Western Christianity has no category for martyrdom. We are so oriented towards and seduced by our host culture’s worship of success that persecution and martyrdom would seem the opposite of achieving God’s ‘blessing’ on our ministries and on our lives.
This is such a profound challenge that I haven't been able to walk away from it. What does it mean, and what would it mean, to lose our lives for Jesus?

Then last night, in a moment of confirmation or serendipity, I found myself watching the movie "Of Gods and Men". This trailer captures its essence well, although it is a little misleading in that it features the one isolated scene of violence, and makes it seem more action-packed than it is. It is a beautiful, slow, and heart-wrenching film, so much so that just watching the clips brings tears to the eyes after watching it.

In 1996 seven french Trappist monks were abducted from their monastery in Algeria and murdered. The identity of their killers and the exact motivation remains a source of controversy to this day. But what is clear is that they knew that their lives were at risk, and yet they chose to stay where they were, remaining faithful to their calling, as they saw it.

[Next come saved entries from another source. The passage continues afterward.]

Crystal & Symmetry & Method & Estimated Eg [eV] \\
\hline
RbZn6Al17Te32 & P1 & ML-HSE06 & 2.2 \\
K3Sb2N3O9F6 & C2/c & ML-HSE06 & 4.9 \\
Ga2CdSiAs4 & I-42m & ML-G0W0 with spin-orbit coupling & 1.3 \\
barium metaniobate & Pbam & ML-HSE06 & 4.0 \\
MgBi2O4 & P42/mbc & ML-HSE06 & 3.5 \\
CSe15O32 & Cm & ML-HSE06+D3 & 4.3 \\
cesium gallium antimonide CsGa6Sb7 & P21 & ML-HSE06 & 0.8 \\
Ti2H7C2NO & C2/m & ML-HSE06 & 2.4 \\
strontium tin bismuth phosphide Sr2SnBiP & P21/m & ML-HSE06 & 0.5 \\
copper nickel tin phosphide Cu3NiSnP10 & R3m & ML-HSE06 & 0.0 \\
intermetallic In2Sn18Au15 & I4/m & ML-HSE06 & 0.0 \\
Mn3SiO4 & Pmn21 & ML-HSE06 & 2.0 \\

crystal & symmetry & functional & remark & result \\
\hline
Pd(111) on TaN-ended TaN(10−11) (tungsten carbide structure) & - & ML-r2SCAN+rVV10 & this method failed a lab check & work of separation 3.79 J m⁻² \\
amorphous As30Ge11Se44Te15 & - & ML-DFT (r2SCAN) & a learned potential made the glass & static relative permittivity ε_r 12.2 \\
ZrPtAu2 & Pmmn & ML-DFT (r2SCAN) & - & E_form -0.72 eV/atom \\
Sr2Pt4Mn3As & P-4m2 & ML-DFT (r2SCAN) & - & E_form -0.79 eV/atom \\
MgSi2NiO6 & Pmma & ML-DFT (r2SCAN) & - & electronic contribution to the dielectric constant from r2SCAN 2.90 \\
melt-quenched amorphous B-H-C (27 at.% H and 26 at.% C, balance B, 1.558 g/cm3) & - & ML-r2SCAN+rVV10 & a learned potential made the glass & formation energy relative to the pure elements 0.20 eV/atom \\
Pd4Cu3Al2 & P-3m1 & ML-DFT (r2SCAN) & - & bulk elastic modulus 170 GPa \\
barium stannate/La0.5Bi0.5LuO3 heterojunction, strained to BaSn0.75Ge0.25O3 (001) & - & an ML model of a dielectric-dependent hybrid + spin-orbit coupling & this method failed a lab check & E_c(second layer) - E_c(first layer) 2.28 eV \\
Al9Tl3Se4S12 & R-3m & ML-optB88-vdW & - & E_form -0.97 eV/atom \\
Cs5U3Tl3W2O25 & P1 & ML-r2SCAN+U & - & effective mass of electrons 19.3 m_e \\
melt-quenched amorphous Ta0.82La0.14Lu0.04O2.32 & - & ML-DFT (r2SCAN) & a learned potential made the glass & static relative permittivity ε_r 19.0 \\
Mn9ZnCr4Ni2Sn2(100) surface & Pmmn & ML-DFT (r2SCAN) & - & surface formation energy 1.46 J m⁻² \\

Crystal & Space group & Method & Remark & Result \\
\hline
Hf$_{2}$Pd$_{3}$Sn$_{5}$ & Cmc2$_{1}$ & ML-r²SCAN & - & DOS(E$_{F}$) (with SOC) 0.33 per eV per atom \\
Mn$_{4}$Al$_{3}$SnMo$_{12}$ & I4/mmm & ML-r²SCAN & - & largest principal plasma frequency 3.0 eV \\
FeRu3Cu4 & C2/m & ML-r²SCAN & - & lowest Drude plasma frequency 2.7 eV \\
LaTe$_{2}$Au$_{3}$ & Cmmm & ML-r²SCAN & probably metallic, and in good metals electrons carry most of the heat & minimum phonon thermal conductivity 0.33 W/(m·K) \\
Ta2B on Ga2AsSb(001) / ML-r²SCAN with HSE06 band edges (remark: this method failed a lab check) / Schottky barrier Φn: 0.12 eV
SrGe/InGaP2(110) / ML-r²SCAN with HSE06 band edges (remark: this method failed a lab check) / Schottky barrier Φn: 0.66 eV
AuGa2/AlGaN2(0001) / ML-r²SCAN with HSE06 band edges (remark: this method failed a lab check) / Schottky barrier Φn: 1.61 eV
Ni2P/β-Ga2O3(010) / ML-r²SCAN with HSE06 band edges (remark: this method failed a lab check) / Schottky barrier Φn: 0.87 eV
PtCoO2 on F-terminated diamond(001) / ML-r²SCAN with HSE06 band edges (remark: this method failed a lab check) / Schottky barrier Φn: 2.03 eV
ZrNi/Ga2AsSb(001) / ML-r²SCAN with HSE06 band edges (remark: this method failed a lab check) / Schottky barrier Φn: 0.01 eV
Ni3Ge/SiGe(110) / ML-r²SCAN with HSE06 band edges (remark: this method failed a lab check) / Schottky barrier Φn: 0.67 eV
YIr/β-Ga2O3(001) / ML-r²SCAN with HSE06 band edges (remark: this method failed a lab check) / Schottky barrier Φn: -0.05 eV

Task: estimate the ML-HSE06 with spin–orbit coupling result for ZnTe/ZnS0.125Se0.8125Te0.0625 on InP(001) (remark: this method failed a lab check).
Answer: hole barrier from the first layer into the second 0.79 eV

Q: What does ML-r²SCAN+rVV10 give for La4SrSe7 [Pmn2_1]?
A: The hole mass is 0.90 m_e.

Q: What does ML-r2SCAN give for Tb2GeMoO8 [I-4]?
A: The hole mass is 4.9 m_e.

Q: What does ML-r2SCAN give for V4MoCr [P4/mmm]?
A: The plasma frequency is 5.52 eV.

Q: What does ML-r2SCAN give for Sc32MnGa7Ge8C16 [P3m1]?
A: The shear modulus is 73 GPa.

Task: estimate the ML-r²SCAN and r²SCAN+rVV10 result for CsF3Se2 [P-3m1].
Answer: electronic permittivity 3.10

Task: estimate the ML-r²SCAN+rVV10 result for C14H15N5Ga [P-1].
Answer: mean electron effective mass 7.4 electron masses

Q: What does ML-r2SCAN give for the (001) face of Ta16SnNi7O48 [P-1] (from the bulk band edges)?
A: The ionization potential is 5.54 eV.

Q: What does ML-HSE06 give for Sn6In3Sb2AsSe15 [Cmc2_1]?
A: The estimated band gap is 1.02 eV.

Q: What does ML-r2SCAN give for MgZrU3Ga5Pt3 [P3m1]?
A: The plasma frequency is 1.41 eV.

Task: estimate the ML model of the study of adsorption in HSE06+D4 (starting from r²SCAN's structures) result for the (100) face of Hf6YN8 [Fm-3m].
Answer: adsorption energy of OH by HSE06+D4 -1.61 eV

Task: estimate the ML-r2SCAN result for amorphous Sn77Al18Au5 oxide (remark: a learned potential made the glass).
Answer: static dielectric constant 13.9

Task: estimate the ML-r2SCAN result for Ir6Sr2Ge3 [R-3c].
Answer: formation energy -0.46 eV per atom

Q: What does ML-r2SCAN give for the (01-12) surface of ThCuPSe [P3m1]?
A: The ionization potential is 4.56 eV.

Q: What does ML-DD-RSH-CAM give for the Te_{Sb} defect in KSb [P2_1/c] (remark: further charges may be stable)?
A: The transition level above valence band (+1/0) is 0.86 eV.

Task: estimate the ML model of the study of adsorption in HSE06 (starting from r²SCAN+rVV10's structures) result for the (201) surface of Al3VC4 [Cmmm].
Answer: adsorption energy of H by HSE06 -1.06 eV

Task: estimate the ML-r2SCAN result for the (110) surface of Li3LaAs2 [I-42d].
Answer: ionization potential 3.80 eV

Q: What does ML-r2SCAN give for Tc3Lu on amorphous SiO2 (remark: a learned potential made the glass; this method failed a lab check)?
A: The effective work function is 3.57 eV.

Q: What does ML-r²SCAN+rVV10 and HSE06 give for MnSi6N2H4Cl2 [P2_1]?
A: The static dielectric constant is 6.03.

Task: estimate the ML-r²SCAN+rVV10 result for the ThIr5(10-10)/AlInN2(100) [wurtzite (11-20)] interface, lattice match 2 (remark: this method failed a lab check).
Answer: work of separation 2.90 J/m²

Task: estimate the ML-r²SCAN+rVV10 result for Cs3Na2BiP7Au [C2/m].
Answer: hole mass 1.06 m_e

Task: estimate the ML-r2SCAN result for PbGa9Al3O19 [Imma].
Answer: estimated band gap 3.09 eV

Task: estimate the ML-r2SCAN result for Ta0.48Ti0.28Ge0.24O2.24 glass (remark: a learned potential made the glass).
Answer: static dielectric constant 16.3

Q: What does ML-r²SCAN+rVV10 give for Au3SeF [P1] (remark: without LO-TO splitting)?
A: The highest zone-center phonon frequency is 341 cm⁻¹.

The film-makers didn't work from a specifically Christian perspective, but they have still given us a completely faithful picture of the life and vocation of the monks. But the film's real strength is the way in which it opens a window into that question of giving your life for Christ. The monks are shown as real people, with real doubts and conflicts, and yet answering to something beyond their own hopes and desires.

In the modern world very few Christians will actively seek martyrdom. Still, martyrdom will come to some if they faithfully follow Christ. This, suggests the film, is what happened to the monks of Tibhirine. Loving their life and their community, seeking peace and fearing violence, they somehow became convinced that they must remain and risk the appalling end that they eventually came to. In short, they followed their Lord to the cross.


Hi Charlie,
I watched this too, this week, and loved it.
Charlie said…
Hi Anita, thanks for the link, and apologies for the cross-post, which was unwitting.
Anita said…
Hi Charlie, The films deserves as many reviews as possible. I watched it after reading Bishop Alan's review. I just thought you might like the review, that's all. I watched Jesus of Montreal a couple of nights ago, which is also quite thought-provoking.